- This paper will criticize the current characterization of customary international law analysis as falling into two competing analytical methods, specifically, the “traditional” and “modern” methods.
Following Koskennieni, Roberts, Wouters, Ryngaert, and others, contemporary customary international legal analysis is said to have divided into two schools: the traditional and modern. These schools are supposed to reflect the use of the inductive and deductive methods, respectively, and, in turn, to either apologize for the freedom of state action or establish a utopia where the freedom of the state is limited.
This image of struggle between competing methods, however, does not fully capture the ways in which the inductive and deductive methods are actually intertwined in customary international law analysis. The methods are not two opposing monolithic techniques. Instead, in practice, the methods are intermixed, combining a variety of choices. Deductive steps are taken regarding the use of induction, inductive steps are taken in reaching patterns from practice, deductive steps are taken in identifying sample pools, and so on. This paper concludes that induction and deduction are both used in parallel in most analyses of customary international law in a delicate, yet valuable, balance of corrective tension. Furthermore, this situation is neither traditional, nor modern – in a chronological sense – but is consistent throughout the history of customary international law analysis.
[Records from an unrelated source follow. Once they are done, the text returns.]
First-principles data

formula	symmetry	system	experiment	method	remark	net moment [μB per atom]
SrRuTeO6	No. 149	[0001] axis strained uniaxially by -2.4%	-	mBJ	-	0.2
Ba2IrZnO6	No. 225	12 GPa	-	PBEsol+SOC	not the ground state	0.0
Y2Mn4SnSi3	No. 38	-	-	DFT (r2SCAN)	-	0.9
Mo2SSe2Te	No. 156	lattice parameters set to Sn2SSe2Te values	-	r²SCAN+rVV10+SOC	-	0.7
rhombohedral BiFeO3	R3c	-3% biaxial strain in the (0001) plane	BiFeO3 (perovskite): saturation moment per atom 0.01 μB (in a saturating field, 5 K, weak ferromagnetism of canted antiferromagnet, epitaxial film, SQUID magnetometry)	DFT (PBEsol)	-	0.0
BaMnWO6	No. 149	[11-20] axis strained uniaxially by -2%	-	HSEsol	-	0.3
TaNbMn	Imma	-	-	DFT (r2SCAN)	-	0.5
GdVO4	No. 88	-	-	hybrid DFT (HSE06)	-	1.2
Pt4Ni	I4/m	-	-	DFT (PBEsol)	-	0.2
FeTaO4	No. 22	-	-	DFT (r2SCAN)	-	0.0
CaTi2Au3	P4/mmm	-	-	DFT (PBEsol)	-	0.2
TiCu3	No. 221	-	-	BEEF-vdW	-	0.4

Following an introductory section reviewing the background to the debate over approaches, the paper will consider deduction and induction in more detail, attempting to understand these two methods of logical reasoning. Then the author will examine the way customary international law is analyzed by international tribunals by deconstructing the analytical process into smaller logical steps. For each step, an analysis will be undertaken of whether the conclusion is reached through induction or deduction, and whether this approach is consistent across tribunals and historical eras. Through this approach, the paper will take a first step to suggest the complex ways inductive and deductive analyses are layered in the assessment of customary international law.